On Fri, Nov 25, 2016 at 8:23 PM, Michal Privoznik <mprivozn(a)redhat.com>
wrote:
On 25.11.2016 18:33, Roman Mohr wrote:
> On Fri, Nov 25, 2016 at 6:04 PM, Michal Privoznik <mprivozn(a)redhat.com>
> wrote:
>
>> On 25.11.2016 17:54, Roman Mohr wrote:
>>> On Fri, Nov 25, 2016 at 4:34 PM, Michal Privoznik <mprivozn(a)redhat.com
>
>>> wrote:
>>>
>>>> On 25.11.2016 14:38, Roman Mohr wrote:
>>>>> Hi,
>>>>>
>>>>> I recently started to use the libvirt domain events. With them I
>> increase
>>>>> the responsiveness of my VM state wachers.
>>>>> In general it works pretty well. I just listen to the events and do
a
>>>>> periodic resync to cope with missed events.
>>>>>
>>>>> While watching the events I ran into a few interesting situations I
>>>> wanted
>>>>> to share. The points 1-3 describe some minor issues or
irregularities.
>>>>> Point 4 is about the fact that domain and state updates are not
>> versioned
>>>>> which makes it very hard to stay in sync with libvirt when using
>> events.
>>>>>
>>>>> My libvirt version is 1.2.18.4.
>>>>
>>>> This might be the root cause. I'm unable to see some of the
scenarios
>>>> you're seeing. Have you tried the latest release (or even git HEAD)
to
>>>> check whether all the scenarios you are describing still stand?
>>>>
>>>
>>> Definitely better with latest HEAD but still it does not look
completely
>>> right.
>>>
>>>>
>>>>>
>>>>> 1) Event order seems to be weird on startup:
>>>>>
>>>>> When listening for VM lifecycle events I get this order:
>>>>>
>>>>> {"event_type": "Started", "timestamp":
"2016-11-25T11:59:53.209326Z",
>>>>> "reason": "Booted", "domain_name":
"generic", "domain_id":
>>>>> "8ff7047b-fb46-44ff-a4c6-7c20c73ab86e"}
>>>>> {"event_type": "Defined", "timestamp":
"2016-11-25T11:59:53.435530Z",
>>>>> "reason": "Added", "domain_name":
"generic", "domain_id":
>>>>> "8ff7047b-fb46-44ff-a4c6-7c20c73ab86e"}
>>>>>
>>>>> It is strange that a VM already boots before it is defined. Is this
the
>>>>> intended order?
>>>>
>>>> I don't see this order so probable this is fixed upstream.
>>>>
>>>
>>> On latest master a normal creation emits these events:
>>>
>>> event 'lifecycle' for domain testvm: Resumed Unpaused
>>> event 'lifecycle' for domain testvm: Started Booted
>>>
>>> The Resumed event looks wrong.
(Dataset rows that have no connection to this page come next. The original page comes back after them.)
# A fitted model's guesses for real and hypothetical materials

Pu₆Ta₂CrO₁₅ (No. 199); ML-r2SCAN+U; estimated electronic band gap: 0.63 eV
ZnO (0001̄)–Nb₄N₅ interface; ML-r2SCAN with HSE06 band edges (remark: this method failed a lab check); n-type barrier height: 0.17 eV
a-Hf₀.₆₂P₀.₂₈Ba₀.₁O₂.₀₄; ML-r2SCAN (remark: a learned potential made the glass); static relative permittivity: 12.1
Be₃TiTe₈ (No. 7); ML-r2SCAN; ΔHf: -0.40 eV/atom
Cu₂MnHfS₄ (No. 11); ML-HSEsol; optical permittivity ε_opt: 7.68
RbSi₇B₂As₅ (No. 9); ML-r2SCAN+rVV10; ΔHf: -0.13 eV/atom
rhombohedral Al₂O₃ (0001)/orthorhombic AgCu₂PS₄ (010); ML-r2SCAN+rVV10 with HSE06 band edges; valence band lineup (Al₂O₃ measured from AgCu₂PS₄): -1.50 eV
LaNi3 on Si(110); ML-r2SCAN; specific interfacial energy: -0.89 J/m2
Fm-3m K2Te(111) on Ibam Ba2ZnSb2(010); ML-r2SCAN+rVV10 with HSE06 band edges; valence band lineup (K₂Te measured from Ba₂ZnSb₂): -1.81 eV
a-Si₀.₅Ti₀.₅Ox; ML-r2SCAN+rVV10 (remark: a learned potential made the glass); elastic modulus: 72 GPa
amorphous Ge75Sn25 oxide; ML-r2SCAN+rVV10 (remark: a learned potential made the glass); formation energy per atom (E_form): -1.68 eV/atom
Li₂Na₂PuS₄ (No. 12); ML-r2SCAN; CBM effective mass: 10.7 m₀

formula, symmetry, method, remark, result
CuInHfSe4, I-4, ML-DFT-HSE06, -, predicted electronic band gap 2.20 eV
amorphous SiO2 with an AuNi metal gate, -, ML-DFT-r2SCAN, a learned potential made the glass; this method failed a lab check, effective work function (EWF) 4.67 eV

Task: estimate the ML model of a learned potential result for glassy Ge$_{42}$Sb$_9$S$_8$Se$_{41}$.
Answer: density (d) 4.62 g cm⁻³

Q: What does ML-r2SCAN, quasi-harmonic to first order give for LaInIrZn$_2$ (I$\bar{4}$m2)?
A: The mean linear thermal expansion coefficient at room temperature from r2SCAN is 13.2 ppm/°C.

Q: What does ML-r2SCAN+rVV10 give for 1L ZrSe$_2$/Re(10$\bar{1}$0)?
A: The unrelaxed W$_{sep}$ is 1.93 J m⁻².

Q: What does ML-r2SCAN meta-GGA give for Zr$_2$V$_2$Cr$_2$Ga$_2$N$_5$ (I$\bar{4}$m2)?
A: The rigidity modulus is 115 GPa.

Q: What does ML-HSE06 hybrid DFT give for glassy As$_{26}$Ge$_5$Te$_{60}$Se$_9$ (remark: a learned potential made the glass)?
A: The predicted bandgap without tail states is 1.38 eV.

Q: What does ML-r2SCAN+rVV10 give for NbCu2 (I4/mmm)?
A: The predicted band-gap energy is 0.00 eV.

Q: What does ML-r2SCAN+U, with HSE06's ε∞ give for FePO$_4$·H$_2$O (C2/c)?
A: The total (electronic + ionic) dielectric constant is 9.6.

Task: estimate the ML-RPBE result for As$_4$MnRu$_3$(110) (P4/mmm).
Answer: RPBE ΔE$_{ads}$(*H) -0.17 eV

Further I get no more Defined/Undefined
>>> events. Maybe they were removed?
>>
>> Yes, they were removed.
>
>
> Nice
>
>
>> The Resumed event comes from qemu actually,
>> because libvirt starts qemu in paused mode so that we can do some setup
>> (e.g. place vcpu threads into cgroups) and only after that we can resume
>> guest CPUs and in fact let guest start. Once this is done we
>> deliberately emit Started event.
>>
>
> I would expect an event like this:
>
> event 'lifecycle' for domain testvm: Suspended Bootstrapping
>
> before the other two events. That takes the ambiguity from the Resumed
> event.
>
>
>>>
>>>
>>>>
>>>>>
>>>>> 2) Defining a VM with VIR_DOMAIN_START_PAUSED gives me this event
order
>>>>
>>>> I don't think you can define a domain with that flag. What's
the
actual
>>>> action?
>>>>
>>>
>>> That is the flag for the api, when using virsh using `--paused` does
>> that.
>>
>> Ah, that's for virsh create/start not virsh define. Anyway, this is no
>> longer the case with upstream, is it?
>>
>>
> Right
>
>
>>>
>>>
>>>>
>>>>>
>>>>> {"event_type": "Defined", "timestamp":
"2016-11-25T12:02:44.037817Z",
>>>>> "reason": "Added", "domain_name":
"core_node", "domain_id":
>>>>> "b9906489-6d5b-40f8-a742-ca71b2b84277"}
>>>>> {"event_type": "Resumed", "timestamp":
"2016-11-25T12:02:44.813104Z",
>>>>> "reason": "Unpaused", "domain_name":
"core_node", "domain_id":
>>>>> "b9906489-6d5b-40f8-a742-ca71b2b84277"}
>>>>> {"event_type": "Started", "timestamp":
"2016-11-25T12:02:44.813733Z",
>>>>> "reason": "Booted", "domain_name":
"core_node", "domain_id":
>>>>> "b9906489-6d5b-40f8-a742-ca71b2b84277"}
>>>>
>>>>
>>>> Interesting, so here is "defined" event delivered before the
"started"
>>>> event. Also - where is "suspended" event?
>>>>
>>>
>>>
>>> With latest master the situation looks better. Now I see
>>>
>>> event 'lifecycle' for domain testvm: Started Booted
>>> event 'lifecycle' for domain testvm: Suspended Paused
>>
>> Again, both of these are deliberately emitted by libvirt and in fact I
>> think they reflect what is happening.
>>
>>
> Why is in this case not
>
> event 'lifecycle' for domain testvm: Resumed Unpaused
>
> event emitted?
>
> I would expect
>
> event 'lifecycle' for domain testvm: Resumed Unpaused
I fail to see why this is supposed to be emitted. The QEMU is started as
paused. If this even would be emitted, even if immediately followed by
Paused event, it might suggest that guest CPUs have run for a little
while. But that's not true.
So to sum this up, to see if I get it right.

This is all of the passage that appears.